Segment Start: Extract

TC=2 still sets tensor cores (and TC=3 support for locals) (#5780)

* TC=2 still sets tensor cores * add TC=3 support for using locals * bugfix * lines + TC=3 tests * CUDA can use threads, fix fuzz linearizer
2024-07-28 16:16:53 -07:00 · 2024-07-28 16:16:53 -07:00 · 0392123e6e
parent 71a64d8252
commit 0392123e6e
5 changed files with 43 additions and 21 deletions
--- a/.github/workflows/test.yml
+++ b/.github/workflows/test.yml
@ -50,6 +50,11 @@ jobs:
        PYTHONPATH=. DEBUG=2 EMULATE_METAL=1 FORWARD_ONLY=1 PYTHON=1 python3 ./test/test_linearizer.py TestLinearizer.test_tensor_cores
        PYTHONPATH=. DEBUG=2 EMULATE_AMD=1 FORWARD_ONLY=1 PYTHON=1 python3 ./test/test_linearizer.py TestLinearizer.test_tensor_cores
        PYTHONPATH=. DEBUG=2 EMULATE_CUDA=1 FORWARD_ONLY=1 PYTHON=1 python3 ./test/test_linearizer.py TestLinearizer.test_tensor_cores
+    - name: Test tensor cores (TC=3)

Segment End: Extract

According to the commit page about tensor cores, how many files were changed?

Segment Start: Records

orthorhombic La$_{2}$SnS$_{5}$ [Pbam, orthorhombic], zirconium-for-lanthanum substitution, in the growth that favours it most by r2SCAN with HSE06 band edges (remark: further charges may be stable) => formation energy ΔE$_{f}$ with the Fermi level at the center of the bandgap 0.81 eV
HgInAsSe [R3m], In vacancy by r2SCAN+rVV10 with HSE06 band edges => E(+/0) - E$_{VBM}$ 0.20 eV, E$_{CBM}$ - E(+/0) 0.00 eV
half-Heusler YPdBi, nitrogen-for-bismuth substitution by r2SCAN with HSE06 band edges (remark: further charges may be stable) => number of singly occupied orbitals in the -1 charge state 1
MgHgSn2As4 [I-4], As vacancy by r2SCAN+rVV10 with HSE06 band edges (remark: further charges may be stable) => E(0/-) - E$_{VBM}$ 0.45 eV, E$_{CBM}$ - E(0/-) 0.01 eV
tetragonal SmSbTe [P4/nmm, tetragonal], (100)-oriented surface, SmSbTe-terminated, with SmSbTe beneath by r2SCAN+rVV10 => scalar surface stress ½ Tr f (positive if tensile) 0.6 N/m
MgO, (210)-oriented surface, MgO-terminated, with MgO beneath, from the bulk band edges by r²SCAN => conduction band minimum below the vacuum level -0.09 eV [experimental value: MgO (Fm-3m): electron affinity 1 eV]
tetragonal Ag$_{3}$InAl$_{2}$Se$_{6}$ [I$\bar{4}$, tetragonal], (103)-oriented surface, terminated by 3 Se, with In$_{2}$Al beneath, from the bulk band edges by r2SCAN+rVV10 => conduction band minimum below the vacuum level 4.69 eV
Ba2AlNbO6 [Fm-3m], K on Ba's site by r2SCAN with HSE06 band edges => E(0/-) - E$_{VBM}$ 0.47 eV, E$_{CBM}$ - E(0/-) 4.02 eV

Segment End: Records

Solution – Five files were changed.